I'll check again with a 10 MB file at a later stage. LAN download times are around 2.5 seconds (80 MHz) and 1.5 seconds (240MHz) btw. The WIFI router is just 1 meter away from the ESP32 :(.

fredlcore commented 1 year ago

BTW: Checking with the serial monitor running in parallel, I can see that the spikes in transfer times are due to the request being delayed due to BSB-LAN doing some kind of maintenance task (such as logging) or serving another request.

DE-cr commented 1 year ago

The only "maintenance task" I can imagine must be:

#ifdef ESP32
      esp_task_wdt_reset();
#endif

...whatever is in there.

This is a pattern I've just copied from transmitFile() (which is what /D uses) to my code handling /Da,b and /DKn.

fredlcore commented 1 year ago

I specifically meant BSB-LAN doing maintenance work such as logging, not the ESP32 core. So what happens is that a /D request reaches BSB-LAN when it is about to do the interval logging (which then takes some time) and only then takes care of the /D request. That explains the spikes in my case.

fredlcore commented 1 year ago

I have now included this as a web-configurable option, however when using LAN during energy saving active, BSB-LAN will go to full-speed during log output. There seems to be no negative impact in all of my testings here...

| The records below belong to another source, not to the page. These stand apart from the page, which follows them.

Relaxed crystal structures

Y5Rh2Pt2 (Pnma), relaxed in r2SCAN+rVV10:
{"group": "Pnma", "cell": {"a": 7.46, "b": 14.347, "c": 7.524}, "sites": [["Y", "4c", 0.3317, 0.25, 0.9933], ["Y", "8d", 0.1698, 0.1181, 0.3329], ["Y", "8d", 0.0153, 0.0929, 0.8177], ["Pt", "4c", 0.9652, 0.25, 0.1149], ["Pt", "4c", 0.2016, 0.25, 0.6399], ["Rh", "8d", 0.1739, 0.9571, 0.5309]]}

Y5Th2Sc2 (Cmcm), relaxed in r2SCAN+rVV10:
{"group": "Cmcm", "cell": {"a": 10.762, "b": 18.417, "c": 5.645}, "sites": [["Y", "4c", 0, 0.1039, 0.25], ["Y", "4c", 0, 0.4433, 0.25], ["Y", "4c", 0, 0.7767, 0.25], ["Y", "8g", 0.3276, 0.7802, 0.25], ["Th", "8g", 0.3303, 0.1069, 0.25], ["Sc", "8g", 0.3347, 0.4462, 0.25]]}

Lu2Y5Ni2 (C2/c), relaxed in r2SCAN+rVV10:
{"group": "C2/c", "cell": {"a": 22.219, "b": 6.264, "c": 6.832, "beta": 94.4}, "sites": [["Y", "4e", 0, 0.5815, 0.25], ["Y", "8f", 0.0694, 0.0785, 0.1256], ["Y", "8f", 0.1415, 0.6101, 0.0061], ["Lu", "8f", 0.2257, 0.0671, 0.168], ["Ni", "8f", 0.1519, 0.1978, 0.8622]]}

Y5Ru2Rh2 (I4/mmm), relaxed in r2SCAN+rVV10:
{"group": "I4/mmm", "cell": {"a": 3.412, "c": 32.87}, "sites": [["Y", "2a", 0, 0, 0], ["Y", "4e", 0, 0, 0.1037], ["Y", "4e", 0, 0, 0.2039], ["Rh", "4e", 0, 0, 0.4491], ["Ru", "4e", 0, 0, 0.3438]]}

DE-cr commented 1 year ago

This had me wondering how many devices would get through the #if ... but then I remembered that Olimex is also an ESP32:

#if defined(ESP32) && !defined(WIFI)
        if (esp32_save_energy == true) {
          setCpuFrequencyMhz(240);
        }
#endif
DE-cr commented 1 year ago

I would have changed the comment here, as I do consider changes in /D times significant: setCpuFrequencyMhz(80); // reduce speed from 240 MHz to 80 MHz to reduce power consumption by approx. 20% with no significant loss of speed :)

fredlcore commented 1 year ago

Noted for next release